The Paris Normandie newspaper has expressed its solidarity with those killed in today's attack, publishing a front page which alters the name of the publication in honour of Charlie Hebdo.
Roger Collinge: As an ordinary citizen lucky enough to live in a country with free speech I join my name in support of this magazine and all who work for it with deepest sympathy to those who have suffered from this horror. Freedom of speech means what it says. It includes the right to be scurrilous and silly but it must remain. Those who oppose freedom of speech must be defeated.
Joachim: My thoughts are with Paris tonight. My pen will be firmly in the air.
The BBC's Security Correspondent Frank Gardner says that the Charlie Hebdo attack did not come out of the blue. It comes after a string of recent attacks, albeit less high-profile and resulting in fewer casualties.
Reuters is reporting more details on the three suspects being sought by French police. Officers are looking for two brothers in the Paris region and another man in the north-eastern city of Reims, according to the news agency. It quotes a government source as saying the two brothers are 32 and 34 years of age and the third suspect is 18 years old.
Le Monde reports, external that police sources have said that the three gunmen have been identified.

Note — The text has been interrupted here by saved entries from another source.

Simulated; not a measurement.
{"formula": "Ti4CrCo3", "space_group": "P4/mmm", "property": "Bader charges", "method": {"name": "r²SCAN, with Bader's analysis of the density", "program": "our DFT code", "known_error": "In our tests on over 100 crystals, our DFT code's and VASP's mean charges of an element differed by 0.01 e in the median, and by about 0.3 e at most, in perchlorates, where our DFT code's match a calculation with all the electrons."}, "notes": ["Sites are numbered by element in the order of the structure's list, and are given only where an element's atoms differ by 0.05 e or more.", "A Bader charge is not an oxidation state: in a salt it's usually smaller, and in an alloy it also counts how the atoms share the space.", "Our own script averages the atoms' charges, and gives any maximum of the density on a bond between two like atoms of a non-metal or metalloid to those atoms.", "Electrons between the atoms, as in an electride, count as an atom's unless the density has a maximum there.", "The remaining notes are on the crystal's structure and ground state.", "r²SCAN puts the magnetic metals Cr, Fe and Co too low in energy beside many of their compounds, so one that has been made can seem unstable, most of all where that element is among its competing phases.", "r²SCAN can give a metal moments that are too large, or that the real one lacks, and can choose the wrong order."], "values": {"mean_charges_e": {"Ti": 1.22, "Cr": -0.93, "Co": -1.32}, "charges_of_unlike_sites_e": {"Ti1": 1.11, "Ti2": 1.32}, "mean_basin_volumes_Å3": {"Ti": 10.2, "Cr": 17.0, "Co": 16.9}}, "structure": {"cell": {"a": 2.991, "c": 12.133}, "sites": [["Ti", "2g", 0, 0, 0.1293], ["Ti", "2g", 0, 0, 0.3765], ["Cr", "1c", 0.5, 0.5, 0], ["Co", "1d", 0.5, 0.5, 0.5], ["Co", "2h", 0.5, 0.5, 0.2559]], "relaxed_in": "r²SCAN", "starting_structure": "a calculated one from the Alexandria database"}, "ground_state": {"method": "r²SCAN", "program": "our DFT code", "energy_above_hull_meV_per_atom": 18, "magnetic_order": "ferrimagnetic"}, "run_times": {"this_property": ["Our DFT code, r²SCAN single point with Bader charges (8 atoms, 864 k-points, spin-polarised): 94 s on 4 vCPUs (AMD EPYC)."]}}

0.8985; 0.6572 0.3945 0.6519; 0.6141 0.3905 0.3931; 0.6395 0.3917 0.1375; 0.6749 0.1464 0.8321; 0.5750 0.1600 0.5765; 0.6887 0.1583 0.3320; 0.5758 0.1468 0.0906; 0.3534 0.8588 0.8805; 0.3890 0.8582 0.6302; 0.3625 0.8568 0.3800; 0.4086 0.8654 0.1300; 0.4246 0.5937 0.8301; 0.3203 0.5982 0.5787; 0.4328 0.5918 0.3240; 0.3148 0.5922 0.0802; 0.3416 0.3641 0.8797; 0.3960 0.3641 0.6295; 0.3623 0.3618 0.3799; 0.3890 0.3530 0.1296; 0.4300 0.0950 0.8285; 0.3227 0.0930 0.5801; 0.4337 0.0956 0.3325; 0.3205 0.0903 0.0746; 0.0948 0.9023 0.9013; 0.1376 0.8900 0.6391; 0.1108 0.8900 0.3870; 0.1688 0.8632 0.1502; 0.1722 0.6594 0.8296; 0.0701 0.6556 0.5836; 0.1794 0.6514 0.3353; 0.0663 0.6517 0.0766; 0.0933 0.3867 0.8718; 0.1445 0.3858 0.6231; 0.1109 0.3880 0.3748; 0.1392 0.3810 0.1241; 0.1807 0.1594 0.8217; 0.0730 0.1512 0.5733; 0.1841 0.1547 0.3215; 0.0672 0.1385 0.0719"}}, "notes_on_the_results": {"doubts": ["The polar phase's softest strain has a modulus of 28 GPa in r²SCAN+rVV10, 25 GPa in PBEsol and 47 GPa in LDA, so the constants d that involve it are uncertain.", "In every method the tetragonal cell has distorted with the cell's own period, and only 0 to 7% of the Hf and Zr that could have eight bonds keep them. That can halve its permittivity."]}, "run_times": ["one phase's search with PET-MAD, and its r²SCAN+rVV10 relaxations in our DFT code, 3 runs (96 atoms): 207 to 269 s each on 4 vCPUs (AMD EPYC).", "one phase's search with PET-MAD, and its r²SCAN+rVV10 relaxations in our DFT code, 3 runs (96 atoms): 261 to 328 s each on 8 vCPUs (AMD EPYC).", "one phase's r²SCAN+rVV10 relaxations in our DFT code as a clamped film, with starts and steps from PET-MAD, 3 runs (96 atoms): 209 to 294 s each on 8 vCPUs (AMD EPYC).", "r²SCAN+rVV10 relaxations and responses to fields and strains, for 3 phases, in our DFT code (96 atoms): 8,827 s on 16 vCPUs (Intel Xeon).", "the phases relaxed again in r²SCAN, in our DFT code, with steps from PET-MAD (96 atoms): 289 s on 8 vCPUs (AMD EPYC).", "r²SCAN relaxations and responses to fields and strains, for 2 phases, in our DFT code (96 atoms): 672 s on 16 vCPUs (AMD EPYC).", "the phases relaxed again in PBEsol, in our DFT code, with steps from PET-MAD (96 atoms): 661 s on 8 vCPUs (Intel Xeon).", "PBEsol relaxations and responses to fields and strains, for 3 phases, in our DFT 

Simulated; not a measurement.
{"subject": "Segregation of Mg to the coincidence interface of Rh(111) with Ti-terminated TiN(111)", "series": ["Guests at the coincidence interface of Rh(111) with Ti-terminated TiN(111), in which the guest changes", "Mg at the interfaces of Rh (fcc), in which the other material or the faces that meet changes"], "method": "Plane-wave PAW r²SCAN, at a cutoff of 510 eV, with no spin–orbit coupling, zero-point energy or entropy. The periodic cell has 187 sites and one guest for every 1.00 nm² of the interface, 10.7 Å from its images. Its size is fixed, and its second interface, whose atoms are held, is 13.2 Å away across the Rh. The learned potential PET-MAD proposed forms at the interface from 27 starts. r²SCAN relaxed 7 of those forms, mostly the likeliest to be lowest. The perfect crystal, in a cell of 108 sites, was searched likewise. The starts had the guest both on sites and in holes, and an atom that it replaces goes to the perfect crystal. A guest beside a vacancy wasn't tried, and a large one may lie lower there. Nor was it tried on the sites of the TiN or inside that, where it may lie lower. Relaxations ran to 0.015 eV/Å, looser than the program's default, on 4 k-points with a Gaussian smearing of 0.25 eV. Each energy is a single point on 25 k-points, at a smearing of 0.15 eV, with a search for lower electronic states, extrapolated to no smearing. In those the program solves a few k-points and interpolates to the rest, which isn't its default, and the search's trials take a coarser mesh. The other cells' meshes are about as dense. The other methods are such single points on r²SCAN's lowest structures, scaled to their own volume of Rh: PBEsol (480 eV, lengths × 0.9943) and RPBE (480 eV, lengths × 1.0142). Neighbours are an element's atoms up to 1.25 times as far as its nearest. A Bader charge is left out where the program warned that the basins are ill-defined. A segregation energy is a form's energy less that of the guest's lowest form in the perfect crystal, so a negative one means that the interface binds it. Whether the guest would dissolve or precipitate isn't tested.", "known_errors": "In our tests on 6 cases at interfaces, twice the area moved the lowest segregation energy by 0.04 eV on average (8% of the mean size, and at most 0.11 eV), and the change in the work of separation by 0.07 eV on average (8% of the mean size, and at most 0.18 eV). Harder searches on other potentials found a form over 0.05 eV lower, in the bulk or at the interface, in none of 20 random cases, and on the faces in 4 of 20. None of those tests had a compound wire or SiO2.", "lab_check": "Too few measurements could be compared to pass or fail our segregation energies at interfaces. Against the only one, a loosely measured enthalpy at Al's interface with Al₂O₃, r²SCAN bound the guest too weakly, by 57% of the measured size.", "clean_interface": {"method": "r²SCAN", "surface_cells_of_wire_and_partner": [16, 13], "angle_between_their_shortest_lattice_vectors_deg": 13.9, "wire_strain_percent": 0, "partner_principal_strains_percent": [-0.4, -0.4], "wire_thickness_A": 13.2, "partner_thickness_A": 9.4, "wire_atoms_in_a_full_layer": 16, "wire_atoms_added_at_the_interface": 0, "wires_outer_layers": [{"atoms": 16, "spacing_from_the_partners_first_layer_A": 2.15}], "pairs_across_the_interface": {"Rh-N": {"shortest_A": 3.32}, "Rh-Ti": {"shortest_A": 2.34, "within_3.62_A": {"pairs_per_nm2": 54.0, "mean_A": 2.91}}}, "work_of_separation_J_m2": 5.56, "work_of_parting_one_layer_within_the_wire_J_m2": 3.4, "found_by": "learned potentials' searches over translations and the number of the wire's atoms, with the lowest forms relaxed in r²SCAN. The orientation and termination were chosen, and the interface was kept sharp."}, "in_the_perfect_crystal": [{"form": "in place of Rh", "r²SCAN": {"site_without_the_guest": {"neighbours": "12 Rh at a mean 2.69 Å", "Voronoi_volume_A3": 13.7}, "guest_to_neighbours_A": {"Rh": [2.7, 2.7, 2.7, 2.7, 2.7, 2.7, 2.7, 2.7, 2.7, 2.7, 2.7, 2.7]}, "guest_Voronoi_volume_A3": 14.0, "largest_move_of_the_host_A": 0.02, "guest_Bader_charge_e": 1.62, "guest_Hirshfeld_moment_muB": 0.0}, "PBEsol": {"guest_Hirshfeld_moment_muB": 0.0}, "RPBE": {"guest_Hirshfeld_moment_muB": 0.0}}], "at_the_interface": [{"form": "in place of Rh, 3.3 Å from the plane", "such_places_per_nm2": 3.0, "r²SCAN": {"site_without_the_guest": {"neighbours": "12 Rh at a mean 2.70 Å", "Voronoi_volume_A3": 13.9}, "guest_to_neighbours_A": {"Rh": [2.68, 2.7, 2.7, 2.7, 2.71, 2.72, 2.72, 2.72, 2.75, 2.76, 2.76, 2.78]}, "guest_Voronoi_volume_A3": 14.3, "largest_move_of_the_host_A": 0.05, "guest_Bader_charge_e": 1.61, "guest_Hirshfeld_moment_muB": 0.0, "segregation_energy_eV": -0.12}, "PBEsol": {"guest_Hirshfeld_moment_muB": 0.0}, "RPBE": {"guest_Hirshfeld_moment_muB": 0.0}}, {"form": "in place of Rh, 3.3 Å from the plane", "such_places_per_nm2": 3.0, "r²SCAN": {"site_without_the_guest": {"neighbours": "12 Rh at a mean 2.71 Å", "Voronoi_volume_A3": 14.0}, "guest_to_neighbours_A": {"Rh": [2.68, 2.7, 2.71, 2.71, 2.72, 2.73, 2.74, 2.75, 2.76, 2.76, 2.77, 2.78]}, "guest_Voronoi_volume_A3": 14.4, "largest_move_of_the_host_A": 0.07, "guest_Bader_charge_e": 1.61, "guest_Hirshfeld_moment_muB": 0.0, "segregation_energy_eV": -0.1}}, {"form": "in place of Rh, 3.3 Å from the plane", "such_places_per_nm2": 3.0, "r²SCAN": {"site_without_the_guest": {"neighbours": "12 Rh at a mean 2.71 Å", "Voronoi_volume_A3": 14.0}, "guest_to_neighbours_A": {"Rh": [2.69, 2.71, 2.71, 2.71, 2.74, 2.74, 2.75, 2.75, 2.75, 2.75, 2.76, 2.79]}, "guest_Voronoi_volume_A3": 14.5, "largest_move_of_the_host_A": 0.07, "guest_Bader_charge_e": 1.61, "guest_Hirshfeld_moment_muB": 0.0, "segregation_energy_eV": -0.08}}, {"form": "in place of Rh, 3.4 Å from the plane", "such_places_per_nm2": 3.0, "r²SCAN": {"site_without_the_guest": {"neighbours": "12 Rh at a mean 2.70 Å", "Voronoi_volume_A3": 13.9}, "guest_to_neighbours_A": {"Rh": [2.63, 2.67, 2.68, 2.71, 2.72, 2.73, 2.73, 2.74, 2.74, 2.75, 2.76, 2.82]}, "guest_Voronoi_volume_A3": 14.2, "largest_move_of_the_host_A": 0.08, "guest_Bader_charge_e": 1.61, "guest_Hirshfeld_moment_muB": 0.0, "segregation_energy_eV": -0.06}}, {"form": "in place of Rh, 3.3 Å from the plane", "such_places_per_nm2": 3.0, "r²SCAN": {"site_without_the_guest": {"neighbours": "12 Rh at a mean 2.70 Å", "Voronoi_volume_A3": 13.9}, "guest_to_neighbours_A": {"Rh": [2.69, 2.7, 2.71, 2.71, 2.71, 2.72, 2.72, 2.72, 2.73, 2.74, 2.74, 2.76]}, "guest_Voronoi_volume_A3": 14.3, "largest_move_of_the_host_A": 0.1, "guest_Bader_charge_e": 1.61, "guest_Hirshfeld_moment_muB": 0.0, "segregation_energy_eV": -0.04}}, {"form": "in place of Rh, 3.4 Å from the plane (the tightest site)", "such_places_per_nm2": 1.0, "r²SCAN": {"site_without_the_guest": {"neighbours": "12 Rh at a mean 2.68 Å", "Voronoi_volume_A3": 13.7}, "guest_to_neighbours_A": {"Rh": [2.66, 2.66, 2.66, 2.68, 2.68, 2.69, 2.72, 2.72, 2.72, 2.75, 2.75, 2.75]}, "guest_Voronoi_volume_A3": 13.9, "largest_move_of_the_host_A": 0.04, "guest_Bader_charge_e": 1.61, "guest_Hirshfeld_moment_muB": 0.0, "segregation_energy_eV": 0.04}}, {"form": "in place of Rh, 1.1 Å from the plane (the roomiest site)", "such_places_per_nm2": 3.0, "r²SCAN": {"site_without_the_guest": {"neighbours": "2 Ti at a mean 2.62 Å, 9 Rh at a mean 2.71 Å and 2 N at a mean 3.71 Å", "Voronoi_volume_A3": 14.2}, "guest_to_neighbours_A": {"Rh": [2.57, 2.64, 2.64, 2.64, 2.67, 2.7, 2.72, 2.74, 2.84], "Ti": [2.76, 3.0, 3.34]}, "guest_Voronoi_volume_A3": 14.7, "largest_move_of_the_host_A": 0.09, "guest_Bader_charge_e": 1.57, "guest_Hirshfeld_moment_muB": 0.0, "segregation_energy_eV": 0.9}}], "lowest_form": {"segregation_energy_eV": {"r²SCAN": -0.12, "PBEsol": -0.15, "RPBE": -0.13}, "agreement": "The methods agree on the sign. In r²SCAN, PBEsol and RPBE the interface binds the guest. They span 0.03 eV, or 20% of the largest."}, "cohesion": {"method": "The cell is parted between its two materials by 13 Å of vacuum, with a dipole correction, and relaxed. The change in the work of separation is the guest's energy on the faces less that in its lowest form at the interface (Rice and Wang's measure), so a positive one strengthens it and a negative one embrittles it. This is ideal brittle parting, with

Caroline Wyatt, BBC Religious affairs correspondent has just posted this:
The killings at Charlie Hebdo are a deeply unwelcome reminder to the west that for some, mainly young radicalised men, their fundamentalist interpretation of their religion matters enough to kill those who offend it.
As a result, across western Europe, liberally-minded societies are beginning to divide over how best to deal with radical Islamism and its impact on their countries, while governments agonise over the potential for a backlash against Muslims living in Europe.
Today, mainstream Muslim organisations in the UK and France have unequivocally condemned the killings, saying that terrorism is an affront to Islam.
But the potential backlash, including support for far right parties and groups, may well hurt ordinary Muslims more than anyone else, leaving the authorities and religious leaders in western Europe wondering how to confront violence in the name of religion without victimizing minorities or being accused of "Islamophobia".
Caroline Wyatt's full piece can be read here: Europe's struggle with Islamism
The BBC's Paris correspondent Hugh Schofield says that France has just lived through "one of those days which remain engraved in the national memory".
He adds: "Today everyone can share in the common defence of French values...But how long this unity will last is another question.
"Soon there will be the discordant voices. On the one hand there will be those saying the real lesson of the attack is that France should drop its 'naivety' concerning Islamism in the banlieues.
"On the other side there will be those warning against what the French call l'amalgame - i.e. lumping all Muslims together and claiming that the problem resides somewhere with their religion."